*Exercise aim:* Within the records, which lines hold the string "below"? Report each one by copying it.

*Exercise materials:*
{"formula": "tistarite (Ti2O3)", "case": "under biaxial strain of -1% in the (10-10) plane", "experiment": "unstrained Ti2O3 (R-3c): volume = 10.53 Å³/atom (diffraction)", "xc": "GFN1-xTB (tight binding)", "volume [Å³ per atom]": 9.4}
{"formula": "LiMnAsO4", "sg": "I-4, tetragonal", "case": "under uniaxial strain of -0.8% in the [001] direction", "xc": "PET-OMat-S (machine-learned potential)", "volume [Å³ per atom]": 14.2}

Computed values

Formula & Space group & Case & Theory & Remark & Result \\
\hline
β-gallium(III) oxide & #12 & gallium–oxygen divacancy, defect charge -1, at the sites of Ga coordinated by 4 O (1.84–1.87 Å), Ga by 4 O (1.84–1.87 Å), O by 3 Ga (1.84–1.94 Å) and Ga by 4 O (1.84–1.87 Å) & DFT-r2SCAN & such values missed their lab check, which had only other elements & initial-state Ga 2p core-level binding energy shift relative to the pristine crystal for an atom 0.9 Å from the defect center -0.64 eV; initial-state Ga 2p core-level binding energy shift relative to the pristine crystal for an atom 2.4 Å from the defect center -0.92 eV; initial-state Ga 2p core-level shift (CLS) in binding energy vs. pristine bulk, mean over 2 atoms 5.6 Å from the defect centre 0.53 eV \\
wurtzite GaN & P63mc & F on N's site next to P on N's site, charge 0 & DFT-r2SCAN & such values missed their lab check, which had only other elements & initial-state Ga 2p core-level binding energy shift relative to the pristine crystal for an atom 1.8 Å from the defect center -0.15 eV; Ga 2p binding energy shift from the defect-free crystal in the initial-state approximation, for one atom 2.5 Å from the defect centre (lower value of 2 site types at this distance) 0.52 eV; Ga 2p BE(defective) − BE(pristine), initial state only, single atom, higher-valued of 2 kinds of site at 2.5 Å from the defect centre 0.59 eV; initial-state Ga 2p core-level shift (CLS) in binding energy vs. pristine bulk, mean over 2 atoms 2.7 Å from the defect centre 0.11 eV; initial-state Ga 2p core-level binding energy shift relative to the pristine crystal for an atom 3.0 Å from the defect center 0.11 eV; initial-state Ga 2p core-level binding energy shift relative to the pristine crystal for an atom 3.3 Å from the defect center -0.08 eV \\
IGZO & #10 & Li incorporated on the Zn sublattice neighboring a missing O atom, row-ordered Ga/Zn, charge state +1, at the O site coordinated by 1 Zn (1.98 Å) and 3 In (2.15–2.17 Å) & DFT-r2SCAN & such values missed their lab check, which had only other elements & initial-state Ga 2p core-level binding energy shift relative to the pristine crystal for an atom 4.1 Å from the defect center 0.39 eV \\
zinc-blende GaAs & F-43m & N on As's site next to a vacancy of As, charge -1 & DFT-r2SCAN & such values missed their lab check, which had only other elements; one k-point can split like atoms by about 0.3 eV & initial-state Ga 2p core-level binding energy shift relative to the pristine crystal for an atom 0.9 Å from the defect center 0.29 eV; initial-state Ga 2p core-level binding energy shift relative to the pristine crystal for an atom 2.5 Å from the defect center 0.21 eV; initial-state Ga 2p core-level binding energy shift relative to the pristine crystal for an atom 2.8 Å from the defect center 0.17 eV; initial-state Ga 2p core-level binding energy shift relative to the pristine crystal for an atom 3.0 Å from the defect center 0.04 eV; initial-state Ga 2p core-level binding energy shift relative to the pristine crystal for an atom 3.1 Å from the defect center 0.12 eV; initial-state Ga 2p core-level binding energy shift relative to the pristine crystal for an atom 3.8 Å from the defect center 0.20 eV \\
crystal & space group & system & method & remark & result \\
\hline
C occupying an interfacial Si site in the coincidence-matched Si-terminated CoSi$_2$(111)/β-Si$_3$N$_4$(0001) heterostructure & - & one solute atom per 0.49 nm², matched at 4:1 surface cells, rotated by 0°, Si3N4 strained by -1.2% and -1.2% & RPBE & not checked against measurements; an idealized interface, with no sites tried inside the Si3N4 & solute segregation energy to the energetically preferred site from a substitutional site in bulk CoSi$_2$ (negative if bound) -0.68 eV \\
α-cristobalite SiO$_2$ (101) with silanol number α$_{OH}$ = 4.9 nm⁻² (single silanols) & - & O atom (in C4H12NO3Si; bonded to C and O; accepting an H bond from O) of the adsorbed product of the step O-SiMe2(NMe2)* + O3 → O-SiMe(NMe2)(CH2-OOOH)* (earlier: SiMe2(NMe2)2 binds at O-H and loses NMe2 as HNMe2), coverage 0.61 per nm² & r2SCAN on r2SCAN+rVV10 geometries & the product may have lower forms & net Bader charge of the oxygen atom in the ground state -0.66 e; Bader charge on core-ionised O, counting the hole's positive charge -0.38 e; number of electrons gained by the adsorbate on core-hole formation from Bader analysis, which overestimates the charge transfer 0.08 \\
magnesium-doped wurtzite BeO (16.7% of cation sites) & - & stress-free, one quasi-random Be40Mg8O48 cell, single domain & HSE06 & not checked against measurements & stiffness tensor element c$_{11}$ 370 GPa; stiffness tensor element c$_{12}$ 131 GPa; stiffness tensor element c$_{13}$ 113 GPa; stiffness tensor element c$_{33}$ 361 GPa; stiffness tensor element c$_{44}$ 119 GPa \\
Si & - & substitutional gallium atom complexed with the carbon interstitial, net spin 0 μB at charge +1 and 1 μB at charge 0, in a metastable form at charge 0 & r2SCAN & it has rearranged away from the named sites; from an extrapolated curve; such values missed their lab check & reorganisation energy λ for q = 0, starting at the q = +1 equilibrium geometry 0.39 eV \\
bare Mo(110) surface & - & tetrakis(dimethylamido)hafnium adsorbed on a full inhibitor layer of acetylacetone (enol) (bound by Hacac → C5H7O2* + ½ H2; 3.3 per nm²), 1.54 nm² cell & rev-vdW-DF2//r2SCAN+rVV10 & not checked against measurements & energy of molecular adsorption, with negative values meaning bound -0.63 eV \\
beta-Si3N4 & P63/m & B on Si's site next to C on N's site, in its lowest form at each charge & HSE06 & not checked against measurements & transition level ε(0/−) measured from the VBM 1.70 eV; pressure coefficient of the (0/-1) transition level relative to the valence band maximum 17 meV/GPa; pressure derivative of the (0/-1) level depth below the conduction-band minimum -4 meV/GPa \\
rhombohedral LaAlO$_3$ & R-3c & migration of the carbon interstitial, path: the lowest for long-range travel within one plane, charge +4 & r2SCAN & rough, as the host's stress is far from linear; a rival form or path lies close; depends on the cell's size; not checked against measurements & migration volume (positive if pressure raises the barrier) 3.7 Å³; slope of migration energy vs. tensile biaxial strain in the (001) plane 130 meV/%; lower limit over orientations of the slope of hopping barrier versus tensile strain, uniaxial loading along [100] -37 meV/%; max. dE_m/dε over orientations (uniaxial stress ∥ [100], tensile ε > 0) 154 meV/% \\
Mo(HN(CH3)2)(N(CH3)2)N adsorbed on Mo/N-terminated β-Mo2N(001) & - & - & rev-vdW-DF2 & this method missed its lab check & formation energy w.r.t. Mo(s) + CH$_4$(g) + NH$_3$(g) + H$_2$(g) 1.87 eV \\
DFT results

DFT-r2SCAN predicts that Na3Sm2YS6 (sodium samarium yttrium sulfide) [C2/m, No. 12] has a distance to the next valence band of 0.00 eV.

Calculated properties

compound; case; method; remark; In 1s binding energy shift without final-state effects, relative to the In average in the defect-free film [eV]; In 1s binding energy shift in the initial-state approximation, relative to the same atom without the defect [eV]
InGaZnO4 in the amorphous phase; "In atom (neighbours O at 2.12, 2.13, 2.16, 2.35 and 2.48 Å; H at 1.88 Å; nearest metal Ga at 3.08 Å; 1.88 Å from the defect) at interstitial H (charge -1; as H on metal; nearest metals In at 1.9 Å, Ga at 2.0 Å, Zn at 2.6 Å, Ga at 3.1 Å and Zn at 3.4 Å)"; DFT-r2SCAN; "not checked against measurements; a learned potential made the glass; usually not the lowest form at this charge; without the cell's charged background, about 0.2 eV higher per unit of positive charge; with the core hole its sign may differ"; 0.09; -0.27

Simulation summary

We ran r²SCAN on Sr2PdPt4Sn3 (P-4m2) and found that its optical dielectric constant (real part, 633 nm) is -6.4 and its optical dielectric constant (imaginary part, 633 nm) is 14.
When monoclinic SrNiRu2O8 (C2/m) is calculated with r2SCAN+U, the principal component of the electric field gradient at the strontium site is -9.96 ×10²¹ V/m², the η of the EFG at Sr is 0.30, the absolute value of eQV_zz/h at the strontium nucleus is 73.5 MHz, the highest Sr NQR frequency is 12.2 MHz, the principal component of the electric field gradient at the nickel site is -2.42 ×10²¹ V/m² and the η of the EFG at Ni is 0.02.
When UMoB4 (Pbam) is calculated with r²SCAN, the volume per atom is 10.6 A^3/atom.
When orthorhombic Sr2LaIn3 (Cmmm) is calculated with r²SCAN, the Fermi-level DOS projected onto Sr 4d orbitals (per eV per Sr atom) is 0.31, the Fermi-level DOS projected onto La 5d orbitals (per eV per La atom) is 0.62, the Fermi-level DOS projected onto La 4f orbitals (per eV per La atom) is 0.089, the Fermi-level DOS projected onto In 5s orbitals (per eV per In atom) is 0.037 and the Fermi-level DOS projected onto In 5p orbitals (per eV per In atom) is 0.44.
When tetragonal Bi4O4ICl3 (P4mm) is calculated with r2SCAN+rVV10, the electron effective mass m* is 0.40 m0.
When monoclinic ZnRuO4 (P2/c) is calculated with r²SCAN, the Pugh ratio (K/G) is 2.62, the speed of sound (longitudinal) is 6.37 km/s, the transverse sound velocity is 3.20 km/s, the mean sound velocity v_m is 3.59 km/s, the θ_Debye is 486 K and the κ_ph,min is 1.5 W m⁻¹ K⁻¹.
We ran r2SCAN shifted to the HSE06 gap on rhombohedral RaCN2 (R-3m) and found that its RI (long-wavelength limit) is 1.78, its electronic contribution to the dielectric constant is 3.15, its RI at 589 nm is 1.81, its optical anisotropy Δn in the long-wavelength limit is 0.403, its Δn at 589 nm is 0.441 and its ν_d is 32.
When Cr2MnNi9 (P4/mmm) is calculated with r²SCAN, the distance between the nearest chromium and nickel atoms is 2.49 Å, the minimum Ni–Ni interatomic distance is 2.49 Å and the distance between the nearest manganese and nickel atoms is 2.50 Å.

Computed values

Hf2PtSe3STe2 in No. 8 (ε_biax = +2% in the (001) plane) was studied in rVV10, where its volume equals 26.5 Å³ per atom.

CuMnIn2Se4 (I-42m); r2SCAN+rVV10; stiffness matrix element C11: 58.7 GPa; stiffness matrix element C12: 40.4 GPa; stiffness matrix element C13: 45.2 GPa; stiffness matrix element C33: 57.3 GPa; stiffness matrix element C44: 11.8 GPa; stiffness matrix element C66: 4.4 GPa
Ca3Cu4Si4 (Immm); r²SCAN; stiffness matrix element C44: 44.1 GPa; stiffness matrix element C55: 56.5 GPa; stiffness matrix element C66: 62.5 GPa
## ordered Mg<sub>0.2</sub>Zn<sub>0.8</sub>S [No. 160], under an applied pressure of 16 GPa
DFT (LDA) results
electron effective mass: 0.41 m_e

## Cd<sub>3</sub>S<sub>2</sub>Se [No. 156]
DFT-PBEsol results
electron effective mass: 0.09 m_e

## SnGeO<sub>3</sub> [No. 8]
DFT-PBE results
remark: doubtful
electron effective mass: 0.41 m_e

## zinc sulphate [No. 216], under an applied pressure of 1.5 GPa
DFT-PBEsol results
electron effective mass: 0.51 m_e

## Ga2SeS [Pmn21]
DFT-PBE results
electron effective mass: 0.36 m_e

## BaCd<sub>2</sub>P<sub>2</sub> [No. 164]
DFT (LDA) results
electron effective mass: 0.14 m_e

## YGaN2 [P-3m1]
PW91 results
electron effective mass: 0.25 m_e

## ordered Mg<sub>0.4</sub>Zn<sub>0.6</sub>O [No. 44], under biaxial strain of -1% in the (001) plane
DFT-r2SCAN results
electron effective mass: 0.28 m_e

## ordered AlAs<sub>0.5</sub>Sb<sub>0.5</sub> [No. 216], -1.5% biaxial strain in (001), no Poisson relaxation
DFT-PBEsol results
electron effective mass: 0.11 m_e

## Zn2SnGeO6 [C2/m], +2% uniaxial strain along [001]
DFT-r2SCAN results
electron effective mass: 0.25 m_e

## Sc4GaN5 [R-3m]
DFT (LDA) results
remark: doubtful: the gap is so narrow that the bands may be inverted
electron effective mass: 0.30 m_e

## ordered Sc<sub>0.5</sub>Ga<sub>0.5</sub>BN<sub>2</sub> [No. 111], uniaxially strained by +1.6% along [110]
SCAN results
electron effective mass: 0.98 m_e

## LaYAl<sub>2</sub>O<sub>6</sub> [No. 164], constrained to the LaScAl<sub>2</sub>O<sub>6</sub> lattice
DFT-PBE results
electron effective mass: 0.41 m_e

## ordered MoS<sub>0.25</sub>Se<sub>1.75</sub> [No. 156], under biaxial strain of -0.5% in the (0001) plane
DFT (LDA) results
electron effective mass: 0.56 m_e

## Bi<sub>2</sub>SeTe<sub>2</sub>, free-standing 2D crystal
DFT-PBE results
electron effective mass: 0.10 m_e

## ordered W<sub>0.5</sub>Mo<sub>0.5</sub>S<sub>0.25</sub>Se<sub>1.75</sub> [No. 156], -2.4% biaxial strain in (0001), no Poisson relaxation
PBE+D3(BJ) results
electron effective mass: 0.51 m_e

DFT results

## ordered In0.5Ga0.5O (space group R-3m), (11-20) surface plane, 4.5 Å film
LDA results
conduction band minimum below the vacuum level: 4.61 eV

## Ge2InKO6 (space group C2/c), (001) surface plane, 5.4 Å film
PBEsol results
conduction band minimum below the vacuum level: 4.96 eV

## CsRbSb2S4 (space group C2), (100) surface, 15.8 Å film
HSEsol results
conduction band minimum below the vacuum level: 2.21 eV

## Ba3NF3 (space group P21/m), (010) surface, 8.0 Å film
PBEsol results
conduction band minimum below the vacuum level: 1.20 eV

## calcium iodide CaI2 (space group R-3m), freestanding sheet, 1 layer
r2SCAN+rVV10 results
conduction band minimum below the vacuum level: 2.68 eV

## CdHK2Sb (space group P21/m), (010) surface plane, 4.8 Å film
HSEsol results
conduction band minimum below the vacuum level: 1.29 eV

## ordered In0.5Ga0.5As0.5Sb0.5 (space group P3m1), (11-20) surface plane, 8.6 Å film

*Answer box:*
beta-Si3N4 & P63/m & B on Si's site next to C on N's site, in its lowest form at each charge & HSE06 & not checked against measurements & transition level ε(0/−) measured from the VBM 1.70 eV; pressure coefficient of the (0/-1) transition level relative to the valence band maximum 17 meV/GPa; pressure derivative of the (0/-1) level depth below the conduction-band minimum -4 meV/GPa \\
conduction band minimum below the vacuum level: 4.61 eV
conduction band minimum below the vacuum level: 4.96 eV
conduction band minimum below the vacuum level: 2.21 eV
conduction band minimum below the vacuum level: 1.20 eV
conduction band minimum below the vacuum level: 2.68 eV
conduction band minimum below the vacuum level: 1.29 eV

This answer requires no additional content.